Since then we've acquired 11 Isa Brown chooks that have started laying.  The Chookmobile is working well.  I move it every two weeks and the grazing and scratching the hens do close to their housing gets moved around a 1.5 acre area.  After a week or so, you can't see where they have been.

After a few weeks the inside of the Chookmobile looks like the first photo.  That is when I attach it to my Polaris Ranger and tow it up to the Compost Yard.

Then, after 15 minutes work from Kristina and me, it looks like the second photo.  Under the mess is a layer of cardboard and newspaper over the old wooden floor - and that makes it quite easy to clean out. 
The chickenshit, straw and cardboard / newspaper goes straight into the compost heap.  Then we sweep it out and clean up any stray cobwebs etc.

At this stage we don't sprinkle around supher or any of the other disinfectants we could use.I guess I could also look at using the pressure washer, but so far it hasn't seemed necessary

Next we put down new layers of paper and use a staple gun to stop it sliding around.  Photo 3 shows me doing this - with creaking knees!

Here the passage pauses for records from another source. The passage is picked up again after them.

DFT results

Calculations on monoclinic Cu4O4F (#15) with r2SCAN meta-GGA yield a largest atom-resolved magnetic moment of 0.52 Bohr magnetons, a saturation magnetization of 0.00 T, an absolute spin polarisation at the Fermi level of 0.0 % and an energy of the lowest non-ferromagnetic order relative to the ferromagnetic state of -34.5 meV per magnetic atom. Calculations on hexagonal Ru2Ir2B3 (#194) with r2SCAN meta-GGA yield a theoretical density of 13.52 g/cm3, an atomization energy per atom of 6.75 eV/atom and a N(EF) of 0.50 per eV per atom. With r2SCAN meta-GGA, we obtain for orthorhombic KBa2Cd2Pb4 (#63) (without spin polarization) a theoretical energy gap of 0.00 eV. Calculations on tetragonal PtSbI (#131) with r2SCAN+rVV10 yield a magnetization M of 0.00 Bohr magnetons per atom. Calculations on trigonal Ba2ZrSnO6 (#164) with HSEsol yield a heat of formation of -2.90 eV/atom. Calculations on orthorhombic Na3FeSnS5 (#21) with r2SCAN meta-GGA yield a heat of formation of -0.87 eV/atom. Calculations on orthorhombic Er7Ir2Po2 (#44) with r2SCAN meta-GGA (remark: 4f levels left out) yield a theoretical energy gap of 0.00 eV. With r2SCAN meta-GGA, we obtain for chalcopyrite CuGaSe2 (I-42d) a mean sound velocity (Debye average) of 2.67 km s⁻¹, a fastest elastic wave speed in any crystal direction of 4.82 km s⁻¹, a minimum acoustic velocity v_min over all propagation directions of 1.90 km s⁻¹, a polycrystalline specific acoustic impedance ρv_L of 25.0 MRayl and a Cahill minimum thermal conductivity κ_min at 300 K of 0.62 W m⁻¹ K⁻¹. With r2SCAN meta-GGA, we obtain for Nb3B2C (Cmmm) a heat of formation of -0.71 eV/atom. With r2SCAN+rVV10, we obtain for orthorhombic SrHf2Se4 (#63) (remark: the crystal is unstable) a ΔE for loss of solid elemental Se of 1.16 eV per Se atom. With r2SCAN meta-GGA, we obtain for Sb2O3 (Pccn) a theoretical density of 5.64 g/cm3, a ΔE vs. competing phases of -58 meV/atom and an atomization energy per atom of 4.09 eV/atom. In experiments on it, the density is 5.67 g/cm³ (orthorhombic (valentinite), 298 K). In experiments on Sb2O3 (phase not stated), the cohesive energy is 4.0547 eV per atom (0 K). Calculations on tetragonal RbKFe2F6 (#97) with r2SCAN+U yield a theoretical density of 4.07 g/cm3 and a ΔE vs. competing phases of 1 meV/atom. With r2SCAN+U, we obtain for monoclinic LiAg3Mn2O6 (#12) a heat of formation of -1.40 eV/atom. Calculations on natalyite (NaVSi2O6) with r2SCAN+U yield a volume change upon sodium uptake relative to the sodium-free structure of 4.5 %, an average voltage for complete sodium deintercalation of 3.23 V, an average binding energy of the Na atoms of 3.23 eV/atom, a decomposition energy after full sodium extraction (negative if stable) of 61 meV/atom and an average deinsertion voltage Vav (100% of Na removed) of 3.23 V. With r2SCAN meta-GGA, we obtain for hexagonal Mn6CoGe6 (#191) a heat of formation of -0.03 eV/atom. Calculations on tetragonal Sr2AsF (#122) with r2SCAN meta-GGA yield a V/N of 26.4 Å3/atom.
| compound | symmetry | theory | result |
|---|---|---|---|
| VPd2Cu2 | C2/m | r2SCAN meta-GGA | shear modulus G 65.0 GPa; modulus of elasticity in tension 173 GPa; Poisson ratio 0.33; mass density 9.75 g cm⁻³; bulk modulus B 166 GPa; universal anisotropic index 1.2 |
| Sr2RhPtSn4 | Amm2 | r2SCAN meta-GGA | g(EF) 0.37 per eV per atom |
| YCo2SiP | I4mm | r2SCAN meta-GGA | K0 154 GPa |
| Sm2MgGe2 | P4/mbm | r2SCAN meta-GGA | average QTAIM charge of Sm 1.33 e; average QTAIM charge of Mg 0.94 e; average QTAIM charge of Ge -1.80 e |
| C15H12BrNO | P21 | r²SCAN+rVV10 shifted to the HSE06 gap | index of refraction at 589 nm for light polarized 31° from the c-axis 1.88; index of refraction along b at a wavelength of 589 nm 2.14; refractive index at 589 nm in a direction 24° from the a axis 2.69 |
| C20H14S2 | P-1 | r²SCAN+rVV10 | hole effective mass along a direction 13° from [11−1] 38 m0 |
| C14H10Li2O6 | P21/c | HSE06 hybrid DFT | theoretical E_gap 1.79 eV |
| Sc3ZnC4 | Immm | r2SCAN meta-GGA | K0 159 GPa |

DFT results

Calculations on ScAgBr$_4$ [P2/m] with vdW-DF-C09 yield a computed band gap of 1.29 eV.

With PBEsol, we obtain for ordered Ga$_{1.5}$Al$_{0.5}$O$_3$ [Cm] (+3% uniaxial deformation along [001]) a computed band gap of 2.58 eV. Measurements on Ga1.5Al0.5O3 (alloy, monoclinic beta, C2/m) find a band gap of 5.15 eV (film, XPS energy loss onset).

Calculations on InAuO [Cmme] (under an applied pressure of 3 GPa) with PBE+D3(BJ) yield a density of states within about 0.2 eV of the Fermi level of 0.083 states/eV per atom.

Calculations on LaScB2Se6 [R-3] (on the lattice of LaScB2S6) with r2SCAN yield a hole mass (harmonic mean over directions) of 0.453 m_e.

Calculations on CuBiBr$_2$I$_2$ [P2/m] (under an applied pressure of 4.5 GPa) with LDA+U yield a mean electron mass of 0.33 electron masses.

Calculations on LuSc$_3$AlN$_5$ [R3m] with MACE-MPA-0 (machine-learned potential) (remark: without LO-TO splitting) yield a top optical phonon of 670 cm⁻¹.

Calculations on an ultrathin sheet of TiMoSe$_2$Te$_2$ with PBEsol yield a computed band gap of 0.00 eV.

Calculations on alpha-HScO$_2$ [Pnma] with r2SCAN yield a computed band gap of 5.22 eV.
Simulation summary

formula	space group	method	remark	volume [Å³ per atom]	lab value
LuFe2O4	R-3m	DFT-LDA	-	11.3	volume = 12.34 Å³/atom (diffraction)
Fe3Al	Fm-3m	rVV10	-	11.9	-
α-SrTa2O6	-	vdW-DF-cx	-	13.1	volume = 13.12 Å³/atom (diffraction)
barite-type PbSO4	-	PET-MAD (a learned potential that was trained on r2SCAN), at its own relaxed structure and not DFT's	-	13.3	-
Cs2TeI6	Fm-3m	r2SCANh	-	46.4	-
sillenite Bi12GeO20	-	vdW-DF2	-	17.8	volume = 15.82 Å³/atom (diffraction)
KSb5S8	Pc	RPBE	it relaxed far from the starting structure	37.9	-
D022 VAl3	I4/mmm	SCAN	-	14.4	-
Nd3Ni13B2	P6/mmm	optB88-vdW	-	13.3	volume = 13.14 Å³/atom (diffraction)
orthorhombic BaI2	-	PET-OMATPES (a learned potential that was trained on r2SCAN), at its own relaxed structure and not DFT's	-	43.1	volume = 42.18 Å³/atom (diffraction)
A15 V3Si	Pm-3n	AM05	-	12.5	volume = 13.24 Å³/atom (diffraction)
B1 HfN	-	DFT (PBEsol)	-	11.4	volume = 11.53 Å³/atom (diffraction)
Cd4As2I3	Pa-3	rVV10	-	32.4	volume = 30.46 Å³/atom (diffraction)
LaAl	Cmcm	revPBE+D3	-	25.1	-
alunite (KAl3(SO4)2(OH)6)	-	PBE0	-	9.5	volume = 9.32 Å³/atom (diffraction)
Mn5Si3O12 garnet	-	r2SCAN+rVV10	-	10.2	volume = 10.40 Å³/atom (diffraction)
AuGa2	Fm-3m	optB88-vdW	-	20.2	volume = 18.57 Å³/atom (diffraction)
Rb2CuVS4	Fddd	DFT (PBEsol)	-	25.8	volume = 26.55 Å³/atom (293 K, diffraction)
pyrite-type SiP2	-	r2SCAN meta-GGA	-	15.6	volume = 15.36 Å³/atom (diffraction)
rock-salt NbC	Fm-3m	HSE06+D3	-	10.7	volume = 11.16 Å³/atom (diffraction)
LaVO4	P2_1/c	PBE0	-	13.9	volume = 13.90 Å³/atom (293 K, diffraction)
pyrite-type RhSe2	-	revTPSS	-	18.1	volume = 17.84 Å³/atom (diffraction)
Zn2P2S6	C2/m	r2SCAN+D4	-	19.9	-
Cs2TlAgBr6	Fm-3m	r2SCAN+rVV10	-	33.7	-
RbAuCl4	C2/c	vdW-DF2	-	30.8	volume = 29.33 Å³/atom (diffraction)
spinel ZnCo2O4	-	DFT (PBEsol)	-	9.3	-
PrRu4P12	Im-3	optB86b-vdW	-	15.6	-
defect chalcopyrite ZnGa2S4	-	r2SCAN meta-GGA	-	21.0	-
PbSiO3	P2/c	rev-vdW-DF2	-	15.0	volume = 14.93 Å³/atom (diffraction)
orthorhombic GdScO3	-	BEEF-vdW	-	12.9	volume = 12.47 Å³/atom (diffraction)
VCl3	R-3	r2SCAN+rVV10	-	22.9	volume = 22.62 Å³/atom (diffraction)
Li3NiCoMnO6	C2	r2SCAN+D3	-	8.2	-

According to RPBE, In$_{4}$Te$_{2}$SeS (Pm, no. 6) (remark: doubtful: it includes the strain energy of another functional's geometry) has an enthalpy of mixing ΔH$_{mix}$ from the Pm end members In$_{4}$Se$_{3}$S and In$_{4}$Te$_{3}$S of -0.492 meV atom⁻¹.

Calculated properties

formula	space group	case	method	remark	result
SiTe2	I-42d, No. 122	(101) surface, top layer half a plane of Te, then Te and Si	r²SCAN+rVV10	-	surface energy 0.5 J/m²
Li4GeO4	Cmcm, No. 63	Li_i defect, at the defect's most favorable μ limit	r²SCAN with HSE06 band edges	-	formation energy with Fermi level at valence band top (charge +1) -2.55 eV
Ba2Si	Pnma	B on Si's site, in the growth that favours it most	r²SCAN with HSE06 band edges	further charges may be stable	formation energy with Fermi level at valence band top (charge +3) 1.52 eV; formation energy with Fermi level at valence band top (charge +2) 1.48 eV
CdInSbTe	R3m	interstitial H, in the growth that favours it most	r²SCAN+rVV10 with HSE06 band edges	-	formation energy with Fermi level at valence band top (charge +1) 1.05 eV; formation energy with Fermi level at valence band top (charge 0) 1.86 eV; formation energy with Fermi level at valence band top (charge -1) 2.83 eV
Zn3Ta2O8	C2/c, No. 15	-	r2SCAN	-	energy above hull 0.0 meV/atom; cohesive energy 5.75 eV/atom; density 7.16 g/cm³; formation energy with spin-orbit coupling -2.436 eV/atom
ZnGa2Se4	P-42m, No. 111	V_Ga defect	r²SCAN with HSE06 band edges	further charges may be stable	emission width at 300 K (hole capture at charge -1) 0.31 eV
Cu2ZnIn2S5	Cm, No. 8	V_Zn defect	r²SCAN with HSE06 band edges	further charges may be stable	unpaired electrons (charge -1) 1; unpaired electrons (charge -2) 0.00
Nb3Ru5B2	P4/mbm, No. 127	(110) surface, top layer B, then NbRu2	r2SCAN	-	work function 4.3 eV
Y3CuSiS7	P63, No. 173	Y_Cu defect	r²SCAN with HSE06 band edges	further charges may be stable	unpaired electrons (charge +2) 0.00; unpaired electrons (charge +1) 1
Lu2Si2O7	P21/c	(001) surface, ending in half a plane of O over Si, O, Lu, O, O, O, Lu, O, Si and 2 O, from the bulk band edges	r2SCAN	-	ionization energy 7.6 eV
Li8N2Se	I41md	Li vacancy, site 4a at 0 0 0.42	r²SCAN with HSE06 band edges	further charges may be stable	transition level above valence band (0/-1) 0.81 eV; transition level below conduction band (0/-1) 2.19 eV
V4AlC2P	P-6m2, No. 187	(0001) surface, top layer Al, then V	r2SCAN	-	work function 4.2 eV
LDA predicts that monoclinic CdGeBr$_{4}$ [C2/m, #12] (remark: doubtful: it includes the strain energy of another functional's geometry) has a formation energy per atom of -0.98 eV/atom.
r2SCAN gives La4ZrSc3Bi2Sb2 [C2] a formation energy per atom of -0.89 eV/atom.
Measurements on PdGa (P213) find a formation enthalpy of -143.2 kJ/mol (powder, direct synthesis calorimetry). N12 gives PdGa [P213] (remark: doubtful: it includes the strain energy of another functional's geometry) a formation energy per atom of -0.77 eV/atom.
r2SCAN gives triclinic FeMo$_{3}$S$_{4}$ [P$\bar{1}$, #2] a formation energy per atom of -0.73 eV/atom.
r2SCAN+D3(BJ)-ATM predicts that triclinic Ga$_{3}$In$_{3}$NP$_{4}$As [P1, #1] has a formation energy per atom of -0.37 eV/atom.
HSE06 predicts that orthorhombic Zn$_{6}$HfSc$_{5}$ [Cmmm, #65] (remark: doubtful: it includes the strain energy of another functional's geometry) has a formation energy per atom of -0.35 eV/atom.
HSE06 gives tetragonal Al$_{3}$Ni$_{3}$PtCo [P4mm, #99] (remark: doubtful: it includes the strain energy of another functional's geometry) a formation energy per atom of -0.50 eV/atom.
BLYP predicts that monoclinic Ge$_{5}$Si [P2$_{1}$, #4] (remark: doubtful: it includes the strain energy of another functional's geometry) has a formation energy per atom of 0.30 eV/atom.
r2SCAN gives orthorhombic AlPdAg$_{7}$ [Imm2, #44] a formation energy per atom of -0.07 eV/atom.
r2SCAN gives cubic CoRuMgSi [F$\bar{4}$3m, #216] a formation energy per atom of -0.30 eV/atom.
r2SCAN+SOC predicts that rhombohedral NbHf$_{2}$TiC$_{4}$ [R3m, #160] (remark: doubtful: it includes the strain energy of another functional's geometry) has a formation energy per atom of -1.00 eV/atom.
r2SCAN gives orthorhombic ZnMg$_{2}$SSe$_{2}$ [Cmc2$_{1}$, #36] a formation energy per atom of -1.31 eV/atom.
MACE-MPA-0 (machine-learned potential) predicts that hexagonal Hf$_{3}$O [P6$_{3}$22, #182] has a formation energy per atom of -1.45 eV/atom.
rev-vdW-DF2 predicts that an ultrathin sheet of monoclinic ZnPb$_{2}$O$_{2}$Cl$_{2}$ [C2/m, #12] (layer number N = 1) has a formation energy per atom of -1.34 eV/atom.
HSE06 gives monoclinic Ni$_{3}$CuCa$_{4}$Si$_{8}$ [C2/m, #12] a formation energy per atom of -0.48 eV/atom.
r2SCAN+D3(BJ)-ATM+SOC gives orthorhombic BiAsSe [Pnma, #62] (remark: doubtful: it includes the strain energy of another functional's geometry) a formation energy per atom of -0.13 eV/atom.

r2SCAN ΔSCF on HSE06 geometries run on all-amorphous Al2O3-on-In3GaZn2O8 stack, In atom (bonded to 5 O at 2.05 to 2.40 Å; 3.2 Å from the defect's centre; 5.5 Å into the amorphous In3GaZn2O8 from the interface) at an O vacancy (charge +2; 2.8 Å into the amorphous In3GaZn2O8 from the interface) in a stack (remark: atoms' shifts narrowly missed their lab check; one small model of the interface; includes a wider rearrangement of the stack; atoms move off their sites) finished: In 3d XPS peak shift toward higher binding energy from the average position inside the amorphous In3GaZn2O8 before the defect is introduced = 0.49 eV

DFT results

MACE-MPA-0 (machine-learned potential) run on Co2Pt3Ni2 [R3m] finished: atomic volume = 13.4 Å3/atom
PET-MAD-S 1.6 (machine-learned potential) run on Nb4RhCu [Cmmm] finished: atomic volume = 16.5 Å3/atom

MACE-MPA-0 (machine-learned potential) gives rhombohedral Re₃HfS₄Te₄ (R3m, no. 160) a V/N of 23.1 A^3/atom.
PET-OMat-S (machine-learned potential) gives Sc2CrNi9 (P4/mmm) (+1.5% uniaxial strain along [001]) a V/N of 12.1 A^3/atom.
PET-MAD-S 1.6 (machine-learned potential) predicts that orthorhombic Cu₄Al₃ (Immm, no. 71) has a V/N of 12.9 A^3/atom.
GGA-PBEsol gives CsHAs2MoO9 (P21/c) a V/N of 16.8 A^3/atom.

crystal & space group & theory & result \\
\hline
SrScZn$_4$ & P6/mmm, hexagonal & r2SCAN meta-GGA & interband imaginary permittivity ε″ at 3 eV 11; interband imaginary permittivity ε″ at 5 eV 5.4 \\
Na$_3$V$_5$O$_{14}$ & P31m, trigonal & r2SCAN shifted to the HSE06 gap & real part of the refractive index at 589 nm with the electric field perpendicular to c 2.17; n$_c$(589 nm) 2.06 \\
BaAg & Cmcm, orthorhombic & r2SCAN meta-GGA & per-atom electron population of the occupied Ba(5p) states 6.0; barium 5p band centre (filled states only, Fermi level at zero) -14.48 eV; per-atom electron population of the occupied Ag(4d) states 9.9; silver 4d band centre (filled states only, Fermi level at zero) -4.95 eV \\
La$_2$PdGa$_3$Al$_4$ & P$\bar{4}$m2, tetragonal & r2SCAN meta-GGA & maximum ρλ over the transport axes 52.9 ×10⁻¹⁶ Ω m² \\
HfPd6Al5 & Immm & r2SCAN meta-GGA & elastic stiffness constant C$_{44}$ 67.4 GPa; elastic stiffness constant C$_{55}$ 29.5 GPa; elastic stiffness constant C$_{66}$ 83.6 GPa \\
NaLiCdF$_4$ & Imma, orthorhombic & HSE06 hybrid DFT & theoretical band gap E$_g$ 6.24 eV \\
TiCoNiGe & F$\bar{4}$3m, cubic & r2SCAN meta-GGA & Ti 3d partial density of states at the Fermi level per eV per Ti atom 0.53; Co 3d partial density of states at the Fermi level per eV per Co atom 0.45; Ni 3d partial density of states at the Fermi level per eV per Ni atom 0.54; Ge 4s partial density of states at the Fermi level per eV per Ge atom 0.012; Ge 4p partial density of states at the Fermi level per eV per Ge atom 0.12 \\
CaV$_2$O$_5$ & Cmcm, orthorhombic & r2SCAN+U & mean V spin magnetic moment including the spin polarization it induces 1 μB \\
RbMnTiS3 & P-1 & r2SCAN shifted to the HSE06 gap & refractive index n (λ → ∞) 2.51; ion-clamped dielectric constant 6.29; real refractive index (589 nm) 2.79; long-wavelength birefringence 0.525; birefringence at 589 nm 1.164; photon energy hν at the 1 per micron onset of direct absorption 1.87 eV \\
Sc2Pt5Au & Pbam & r2SCAN meta-GGA & bare intraband plasma frequency ħω_p 3.46 eV; unscreened plasma energy (minimum over polarisation directions) 3.12 eV; lowest volume plasmon energy E$_p$ 11.48 eV; α$_s$ (opaque sample) 43 %; daylight transmission at 10 nm thickness 8 %; hyperbolic bandwidth 0.00 eV \\
Tl$_2$Ge$_2$Se$_5$ & C2/c, monoclinic & r2SCAN+rVV10 & per-atom electron population of the occupied Se(4p) states 4.4; Se 4p-band center vs. VBM (occupied states) -2.28 eV \\
MnPd$_2$Cu$_2$Au & Pmc2$_1$, orthorhombic & r2SCAN meta-GGA & magnetic moment 0.00 μB per atom \\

First-principles data

GGA-PBEsol gives Zr2Nb2C3 (C2/m) an energy of formation of -0.8 eV/atom.
optB88-vdW gives TiRe2S4Se2 (P3m1) (at 2 GPa) a density of states within about 0.2 eV of the Fermi level of 0.632 states/eV per atom.
PET-MAD-S 1.6 (machine-learned potential) predicts that Ca₂Rh₃Zn (R3̄m, #166) (remark: without LO-TO splitting) has a top optical phonon of 258 cm-1.
r²SCAN predicts that CrCo7 (P4/mmm) (+3% biaxial strain in the (001) plane) (remark: doubtful) has an energy relative to the unstrained cell of 7.631 meV/atom and a mean in-plane stress, positive in tension of 3.475 GPa.
HISS gives Pd₇Cd (Fm3̄m, #225) a calculated band gap of 0.0 eV.
HSE03 gives TiMo₃ (Immm, #71) a calculated band gap of 0.0 eV.
HSEsol predicts that Sc2PdSb3 (P-4m2) (+1.5% biaxial strain in the (001) plane) has a density of states within about 0.2 eV of the Fermi level of 0.458 states/eV per atom.
GGA-PBEsol gives AuInGa₄Se₈ (P4̄2m, #111) a lowest optical phonon at the zone centre (negative if imaginary) of 29.03 cm⁻¹.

Photo 4 shows the finished floor - with the perches reinstalled.  They get a scrape down as well.

The last thing we do is add part of a bale of hay over the top to give them something nicer to scratch around in - rather than tear up the paper.
From dawn to dusk though the chooks are mainly outside in our trufferie.  So far we've remembered to lock them up every night ... well almost.  And the 2 nights we forgot Mr Fox either wasn't around or couldn't work out how to get into the trufferie.

The girls are giving us nearly one egg each a day at this stage.  Which they should be doing at their age.  The eggs are absolutely beautiful - especially freshly poached.

1 comment:

  1. I can attest to the quality of these eggs poached.

    Maybe you should poach a Moora farm egg and a supermarket egg and do a spot-the-difference!